Best Local Recording
Best Local Rap/Hip-hop Hardcore Act
Ninetyseven - Chillum<
It's a mongrel category this rap/hip-hop hardcore. Straight-ahead punk bashers
face-off against more rap-, dance-influenced punk bashers. Who better to
represent this crazy category than Chillum, Wormtown's musical mongrels and
chief purveyors of that funk/hip-hop/rap/jazz/metal/punk thing. They like to
call it "East Coast Boo Yaa Funk," which may not be a helpful descriptive for
the uninitiated who've yet to hear these cats. Suffice to say that Chillum are
laying down their own homegrown hybrid of pressure-cooked, ass-shaking mayhem.
To see them live is to watch an eight- (sometimes seven-) man sideshow of
muscular, adrenaline-laced schizophrenia that mixes and hopscotches genres.
Their performances alternate between controlled chaos and a three-ring circus.
Chillum are no strangers to success having had music from their first CD,
9'6", featured in both MTV's Real World and Road Rules.

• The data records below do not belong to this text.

| Formula | Symmetry | System | Functional | Result |
|---|---|---|---|---|
| RbI | P63/mmc | at 1 GPa | PBE+D3 | elastic constant C33 23.49 GPa; elastic constant C44 9.02 GPa |
| RbKNb$_{2}$O$_{6}$ | P4/mmm | - | DFT (PBEsol) | elastic constant C33 407.2 GPa; elastic constant C44 98.67 GPa; Poisson's ratio (Hill average) 0.236; longitudinal speed of sound in a polycrystal 8.172 km/s; transverse speed of sound in a polycrystal 4.803 km/s; elastic Debye temperature 676.5 K |
| wurtzite MgS | P6$_{3}$mc | - | DFT-LDA | elastic constant C33 85.87 GPa; elastic constant C44 18.67 GPa |
| Zn$_{2}$SSe | P$\bar{4}$m2 | - | DFT (PBE) | elastic constant C33 87.94 GPa; elastic constant C44 40.66 GPa; Poisson's ratio (Hill average) 0.296; longitudinal speed of sound in a polycrystal 4.750 km/s; transverse speed of sound in a polycrystal 2.556 km/s; elastic Debye temperature 303.9 K |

Calculated properties

Cu2Si (R-3m, No. 166); MACE-MPA-0 (machine-learned potential) (remark: without LO-TO splitting); top zone-centre optical mode: 308 1/cm
BaPt3Ag2 (P6/mmm, No. 191), on the lattice of BaPt3Cu2; HSE06 (remark: without LO-TO splitting); top zone-centre optical mode: 291 1/cm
First-principles data

Measurements on BAs (F-43m) find a = 4.777 Å and a density of 5.22 g/cm³ (zincblende, 300 K). DFT (PBEsol) predicts that zinc-blende BAs has a unit cell dimension a of 4.781 Å, a crystal density of 5.212 g/cc, a mean NN distance of 2.070 Å and an average nearest-neighbor distance around As (CN = 4) of 2.070 Å.

DFT (PBE) predicts that cubic TaC (at 10 GPa) (remark: without LO-TO splitting) has a highest Γ-point phonon frequency of 577 cm^-1.

PET-MAD-S 1.6 (machine-learned potential) gives ordered CdS0.5Se0.5 (P-4m2) a volume of 27 Å3/atom.

PET-OMAD-S (machine-learned potential) gives ordered Mg0.5Zn0.5O (R-3m) (-1.6% strain applied along the [1-100] axis) a volume of 9 Å3/atom.

r2SCAN meta-GGA predicts that hcp Y (P6_3/mmc) has a DOS within ~0.2 eV of EF of 1.841 states/eV per atom, a Fermi-surface average of vF of 2.935 10⁵ m/s, a Drude ħω_p (rms average over x, y and z) of 3.928 eV, a free-carrier plasma energy in the ab plane of 3.229 eV, a ħω_p,c of 5.043 eV and a bulk resistivity × MFP, directional mean of 10.75 10⁻¹⁶ Ω m².

DFT (PBEsol) predicts that Mg3ZnO4 (Pm-3m) (-3% biaxial strain in the (001) plane) has a crystal density of 4.604 g/cc, a mean NN distance of 2.051 Å, a minimum first-shell coordination distance d_min of O of 2.051 Å, a distance from O to its farthest first-shell neighbor of 2.167 Å and an out-of-plane strain normal to (001) of 2.478 %.

DFT (PBE) predicts that TaWMo2 (Fm-3m) (remark: doubtful) has a Fermi-surface average of vF of 7.188 10⁵ m/s.

GLLB-SC gives RbBiS2 (R-3m) a hole eff. mass (directional harmonic avg.) of 0.923 mₑ.

DFT (PBEsol) gives TaTiC2 (P4/mmm) a bulk modulus of 309 GPa.

vdW-DF-cx predicts that LiRhGa2 (Fm-3m) has a DOS within ~0.2 eV of EF of 0.404 states/eV per atom and a Fermi-surface average of vF of 7.938 10⁵ m/s.

PET-OMat-S+D3(BJ) (machine-learned potential) predicts that In2GaN3 (P-3m1) has a volume of 12 Å3/atom.

r²SCANh predicts that ordered LiZn0.25Cd0.75As (P-43m) has a calculated band-gap energy of 1.2 eV.

DFT (PBEsol) gives TiMoSiC (P6_3mc) (keeping the TiMoAlC lattice) a mean NN distance of 2.271 Å and an average Si-site bond length (12 nearest neighbors) of 2.882 Å.

PET-OMat-S (machine-learned potential) gives ordered Ga0.5Al0.5N (P4/mmm) (uniaxial strain ∥ [110]: +1.5%, transverse dimensions constant) a strain energy of 2.041 meV/atom and a uniaxial normal stress (compression negative) of 4.725 GPa.

As measured, NbB2 (P6/mmm) has a Young's modulus of 539 GPa (powder). DFT (PBEsol) predicts that AlB2-type NbB2 (P6/mmm) has a DOS within ~0.2 eV of EF of 0.338 states/eV per atom, a Fermi-surface average of vF of 8.254 10⁵ m/s, a Hill shear modulus of 222.5 GPa, an E_Hill of 536.3 GPa, an elastic modulus C11 of 627.7 GPa and an elastic modulus C12 of 118.0 GPa.

PET-OMAD-S (machine-learned potential) predicts that MoAs (I4_1md) has a bulk modulus of 189 GPa.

Computed values

MgO (space group F-43m, no. 216) by SCAN -> average volume per atom 12 Å³/atom [lab value: MgO (Fm-3m): volume 9.34 Å³/atom (296 K, diffraction)]
WPSb(010) surface (space group Cmc2_1, no. 36), 12.1 Å film by LDA (remark: doubtful) -> mean density of states in a window of roughly ±0.2 eV centred on E_F 0.354 states/eV per atom
NaMnAs (space group P4/nmm, no. 129), neutral sodium-on-arsenic antisite defect, 24-atom cell, from the pure elements by MACE-MPA-0 (machine-learned potential) -> formation energy 3.5 eV
In4BAs2Sb3 (space group Cm, no. 8), neutral indium-on-arsenic antisite defect (site 2 of 2), 30-atom cell by r2SCAN -> mean density of states in a window of roughly ±0.4 eV centred on E_F 0.226 states/eV per atom
Mo2Re (space group Fmmm, no. 69) by vdW-DF-cx -> lowest optical-branch frequency at the BZ center (negative for an imaginary mode) 106.7 cm^-1
Sr4Te3S (space group Pm-3m, no. 221) by r2SCAN -> formation energy -2.1 eV/atom
molybdenite (MoS2) (space group P6_3/mmc, no. 194), iodine-for-sulfur substitution, under +1% of biaxial strain in the (0001) plane, 1 in 16 by r2SCAN -> calculated largest eigenvalue gap in the neighborhood of the Fermi level 0.497 eV, calculated E_LUMO − E_HOMO 0.000 eV
Pt2Ni3Cu, (001) film, about 12 Å thick ({101} on the underlying tetragonal axes), with Pd for the outermost Ni by RPBE (remark: doubtful) -> mean density of states in a window of roughly ±0.2 eV centred on E_F 1.470 states/eV per atom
Mo<sub>2</sub>S<sub>2</sub>SeTe (Cm)
functional: r²SCAN+D3(BJ)
hole mass (harmonic mean over directions): 0.889 m_e

Ca5TeSe4 (Immm)
functional: DFT-r2SCAN
hole mass (harmonic mean over directions): 0.448 m_e

Pb5SSe2Te2 (I4mm)
functional: rev-vdW-DF2
hole mass (harmonic mean over directions): 0.165 m_e

CaSn<sub>2</sub>Pb<sub>2</sub>S<sub>5</sub> (Imm2)
functional: DFT-r2SCAN
hole mass (harmonic mean over directions): 0.235 m_e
DFT results

[r2SCAN+rVV10] unpassivated clean GaN(112̄0) surface, neutral C atom on N's site, surface supercell of 1.14 nm² (remark: this method missed its lab check): segregation energy from the fifth atomic layer to the top atomic layer (negative if favourable) = -0.88 eV, segregation energy from the fifth atomic layer to the second atomic layer (negative if favourable) = -0.26 eV, relative energy of the impurity in the third vs. the fifth atomic layer (negative if the third is more stable) = -0.18 eV, segregation energy from the fifth atomic layer to the fourth atomic layer (negative if favourable) = 0.00 eV
[RPBE//r2SCAN+rVV10] H-covered 4H-SiC(112̄0), neutral B atom on C's site, surface supercell of 1.07 nm² (remark: r2SCAN+rVV10 missed its lab check): segregation energy from the fifth atomic layer to the top atomic layer (negative if favourable) = -0.11 eV, segregation energy from the fifth atomic layer to the second atomic layer (negative if favourable) = -0.01 eV, relative energy of the impurity in the third vs. the fifth atomic layer (negative if the third is more stable) = 0.01 eV, segregation energy from the fifth atomic layer to the fourth atomic layer (negative if favourable) = -0.01 eV, segregation energy from the fifth atomic layer to the top atomic layer, with that site's H gone to the gas as ½ H2 (negative if favourable) = 0.26 eV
Calculated properties

Calculations on a (010)-oriented surface of SrPd2Al [Pmmn, orthorhombic] (thickness t = 13.8 Å) with r2SCAN yield a vacuum work function of 3.57 eV.

Calculations on Zn3Al3Ga2 [R-3m, rhombohedral] with HISS (remark: doubtful: it relaxed to a cell whose proportions differ from the given one's by over 8%) yield a V/N of 15.9 Å^3/atom.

Simulation summary

Ta2WVS8 (P-6m2), Br substituting for S (site 4 of 4), 1 in 24 by HSE06+D3(BJ) (remark: doubtful: the cell isn't fully relaxed) => density of electronic states g(E) within roughly 0.4 eV on either side of the Fermi level 0.241 states/eV per atom, DOS spin polarization near EF -18.44 %, total spin moment per cell 5.876 μ_B, maximum site-projected spin moment 1.079 μ_B
Y₈SiAs₄S₃ (#166) by r2SCAN+D3(BJ) => density of electronic states g(E) within roughly 0.4 eV on either side of the Fermi level 0.221 states/eV per atom
Ta4AlS8 (I-4m2) by DFT-PBEsol => density of electronic states g(E) within roughly 0.4 eV on either side of the Fermi level 0.429 states/eV per atom
WTiCN (#143), substitutional vanadium on the Ti site (site 3 of 3), substituted fraction x = 1/9 by r2SCAN+rVV10 => density of electronic states g(E) within roughly 0.4 eV on either side of the Fermi level 0.320 states/eV per atom
PdRh₂Ru (#123), substitutional Co on the Ru site (Co_Ru), substituted fraction x = 1/8 by DFT-PBEsol => density of electronic states g(E) within roughly 0.4 eV on either side of the Fermi level 1.180 states/eV per atom, DOS spin polarization near EF 0.38 %, maximum site-projected spin moment 1.117 μ_B
rock-salt HfC (#225), substitutional Ni on the Hf site (Ni_Hf), substituted fraction x = 1/16 by DFT-r2SCAN => density of electronic states g(E) within roughly 0.4 eV on either side of the Fermi level 0.170 states/eV per atom
Al₆CuAg (#225) by TM (remark: doubtful) => density of electronic states g(E) within roughly 0.4 eV on either side of the Fermi level 0.394 states/eV per atom
CaCu6Si2 (P4/mmm), neutral Cu-on-Si antisite, 36-atom cell by DFT-r2SCAN => density of electronic states g(E) within roughly 0.4 eV on either side of the Fermi level 0.329 states/eV per atom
spinel CdCr2O4 by LDA => m_spin(Cr) 2.27 Bohr magnetons
Cr3Ir [Pm-3n] by PBE => m_spin(Cr) 1.04 Bohr magnetons
CrF3 [R-3c] by HSE06+D3 (remark: D3 may have made this false) => m_spin(Cr) 2.42 Bohr magnetons; vs measured: ordered moment = 3 μB (rhombohedral VF3 type, for Cr, neutron diffraction)
Cr2AlC MAX phase by vdW-DF2 => m_spin(Cr) 0.72 Bohr magnetons, m_spin(C) 0.03 Bohr magnetons
rhombohedral CrBr3 by r²SCANh => m_spin(Cr) 2.90 Bohr magnetons; vs measured: ordered moment = 2.83 μB (rhombohedral BiI3 type, for Cr, polarized neutron diffraction)
1T-CrTe2 [P-3m1] by optB86b-vdW => m_spin(Cr) 2.68 Bohr magnetons
CrCl2 [Pnnm] by optB88-vdW => m_spin(Cr) 3.32 Bohr magnetons; vs measured: ordered moment = 3.68 μB (for Cr, 4.2 K)
Sc3CrO6 [R-3] by revTPSS => m_spin(Cr) 2.38 Bohr magnetons
delafossite CuCrO2 by r2SCAN => m_spin(Cr) 2.40 Bohr magnetons; vs measured: ordered moment = 2.8 μB (for Cr, give or take 0.2, the largest moment of an elliptical helix, at 5 K, by neutron diffraction, on a single crystal)
anti-NiAs-type CrH by optB86b-vdW => m_spin(Cr) 0.00 Bohr magnetons
CrS [C2/c] by revPBE => m_spin(Cr) 3.12 Bohr magnetons; vs measured: ordered moment = 3.4 μB (for Cr, 77 K)
Ca3Cr2Si3O12 [Ia-3d] by BLYP => m_spin(Cr) 2.42 Bohr magnetons
spinel CdCr2Se4 [Fd-3m] by optB88-vdW => m_spin(Cr) 2.87 Bohr magnetons
orthorhombic Cr3C2 by r²SCAN0 => m_spin(Cr) 2.67 Bohr magnetons, m_spin(C) 0.32 Bohr magnetons
PdCrO2 [R-3m] by revPBE+D3 => m_spin(Cr) 2.19 Bohr magnetons; vs measured: ordered moment = 2.2 μB (delafossite, single crystal, for Cr, 2 K, single-crystal neutron diffraction)
Cr23C6 [Fm-3m] by HSE06+D3 => m_spin(Cr) 3.53 Bohr magnetons
Cr5Ge3 [I4/mcm] by BLYP => m_spin(Cr) 1.71 Bohr magnetons
L12 CrPt3 [Pm-3m] by BEEF-vdW => m_spin(Cr) 3.10 Bohr magnetons, m_spin(Pt) 0.00 Bohr magnetons; vs measured: ordered moment = 2.88 μB (for Cr, polarized neutron diffraction), ordered moment = 0.27 μB (Cu3Au type, for Pt, ordered state)
Ba3Cr2O8 [R-3m] by HSE06 => m_spin(Cr) 0.75 Bohr magnetons
spinel CoCr2O4 by r2SCAN => m_spin(Cr) 2.40 Bohr magnetons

Computed values

r²SCAN+rVV10 gives AgZn₂AlTe₄ (I4̄, no. 82) a ρ of 5.51 g/cm^3, an energy above the convex hull of competing phases of 12 meV/atom and an E_coh of 2.97 eV/atom.
r²SCAN predicts that Sc₂PdAl(103) (P4/mmm, no. 123) has a vacuum work function of 3.60 eV.
r²SCAN predicts that CoHf₆N₄ (Cmcm, no. 63) has an elastic shear modulus of 141 GPa and an elastic modulus (E) of 349 GPa.
HSE06 predicts that Sr₃Cu₂Sc₂O₅S₂ (I4/mmm, no. 139) has a mean atomic volume of 15.4 A^3/atom. In the lab, it shows a volume of 15.42 Å³/atom (diffraction).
BaVO3Cl (100) (Pnma), Ba termination above O | r2SCAN meta-GGA | out-of-plane displacement of outer barium atoms (positive away from the slab centre) -0.34 Å
SrAl2 (Imma), (011) surface, ending in Sr over Al | r2SCAN meta-GGA | out-of-plane displacement of outer strontium atoms (positive away from the slab centre) 0.10 Å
Computed values

formula & symmetry & theory & remark & result \\
\hline
AcCuTeO6 & P312 & r2SCAN shifted to the HSE06 gap & - & photon energy at which the direct absorption coefficient reaches 1 μm⁻¹ 2.94 eV; calculated absorption onset relative to the band gap 0.08 eV; photon energy at which the direct absorption coefficient reaches 10 μm⁻¹ 3.10 eV; direct-transition absorption coefficient α(589 nm) 0.00 per μm; maximum theoretical PV efficiency for a 0.5-micrometer-thick absorber (direct absorption only) 4.8 % \\
Y6Mg5Ga & Cmmm & r2SCAN & metallic, and in good metals electrons carry most of the heat & Pugh ratio (K/G) 1.61; longitudinal acoustic velocity 4.80 km s⁻¹; shear wave velocity 2.80 km s⁻¹; average acoustic velocity 3.10 km s⁻¹; T_Debye 309 K; minimum lattice contribution to the thermal conductivity 0.65 W/mK \\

SCAN+rVV10 run on RbMgSbI6 (P312) finished: mean atomic volume = 44.1 A^3/atom
N12 run on zirconium germanate (ZrGeO₄) (Cmmm) finished: hole effective mass mh* harmonically averaged over directions = 1.830 m_e, polycrystalline shear modulus in the Voigt-Reuss-Hill approximation = 111.7 GPa, Young's modulus (Voigt–Reuss–Hill average) = 286.6 GPa, VRH Poisson's ratio = 0.283, polycrystalline P-wave velocity = 7.999 km/s
SevenNet-0 (machine-learned potential) run on Ca2TlIO6 (R3) finished: lowest optical-branch frequency at the BZ center (negative for an imaginary mode) = 51.07 1/cm
DFT-LDA run on indium phosphate (InPO₄) (I4̄) (remark: doubtful: it includes the strain energy of another functional's geometry) finished: relative energy vs. the I41/amd polymorph = 110.1 meV/atom
OFR2 run on YScAu (I4mm) finished: mean atomic volume = 23.6 A^3/atom
DFT-LDA run on sodium silicide (NaSi) (P3m1) (remark: doubtful: it includes the strain energy of another functional's geometry) finished: formation energy per atom = 0.01 eV per atom
PBEsol+DMFT run on rhombohedral perovskite LaCuO₃, -1.5% equibiaxial strain in (101̄0), other strain components zero finished: maximum PM-phase persistent d-shell moment = 0.109 Bohr magnetons, instantaneous d-shell moment (maximum over sites) = 0.942 Bohr magnetons, m*/m_band = 1.302
DFT-LDA run on Al₄NP₂Bi (P4̄m2) finished: bulk modulus B0 = 88 GPa
DD-RSH-CAM run on ordered Hg₀.₂₅Mg₀.₇₅Te₀.₅Se₀.₅ (Amm2) finished: calculated E_gap = 2.10 eV
r2SCAN meta-GGA run on LaYIn₂S₆ (Pmn2₁) finished: formation energy per atom = -1.61 eV per atom
r2SCAN meta-GGA run on Mg₂ZnAsClI₂ (Pm) finished: mass per unit volume = 3.518 g/cm^3, average nearest-neighbor distance = 2.522 Å, unit-cell parameter a = 7.152 Å, lattice parameter b = 4.191 Å, cell length c = 7.531 Å, lattice angle β of the conventional cell = 91.28 degrees
EV93 run on InGa₂Al₃Sb₆ (P3m1) finished: hole effective mass mh* harmonically averaged over directions = 0.147 m_e
HSE06 hybrid DFT run on TiIrCdAl (F-43m) finished: calculated E_gap = 0.65 eV
r²SCAN+D3(BJ) run on spinel copper(II) gallate (Fd3̄m) finished: DOS near EF (about ±0.4 eV) = 0.421 states/eV per atom, near-EF spin polarization = -97.37 %, highest spin moment of any atom = 0.661 Bohr magnetons
DFT (PBEsol) run on ordered In₀.₅Al₀.₅As₀.₂₅Sb₀.₇₅ (P4̄m2), using the In₂Al₂PSb₃ cell parameters (remark: without LO-TO splitting) finished: top zone-centre optical mode = 334 1/cm
PBEsol+D3(BJ) run on Be2AuGaSe4 (I-42m) finished: CBM effective mass = 0.14 m_e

They coheadlined last years Locobazooka Festival, snagged a 1997
Worcester Phoenix Best Music Poll award and even landed on
our cover.
Out to prove they're more than just a bunch of pretty faces, the boys quickly
returned to work and released a second CD, Ninetyseven (ECAE), that not
only would solidify their standing as scene big shots but would lead the band
toward broader horizons. Ninetyseven trumps Chillum's previous effort as
the band take on a more experimental edge, showing they're still very
much a work in progress. Where they'll end up next is anyone's guess, but we do
know MTV is one stop. Music from the new disc has again been picked up for
Real World and Road Rules as well as a new ABC show called
Catch Me If You Can.
If it's true that nice guys finish last, it's also true that, at least in
Chillum's case, maniacs can finish first.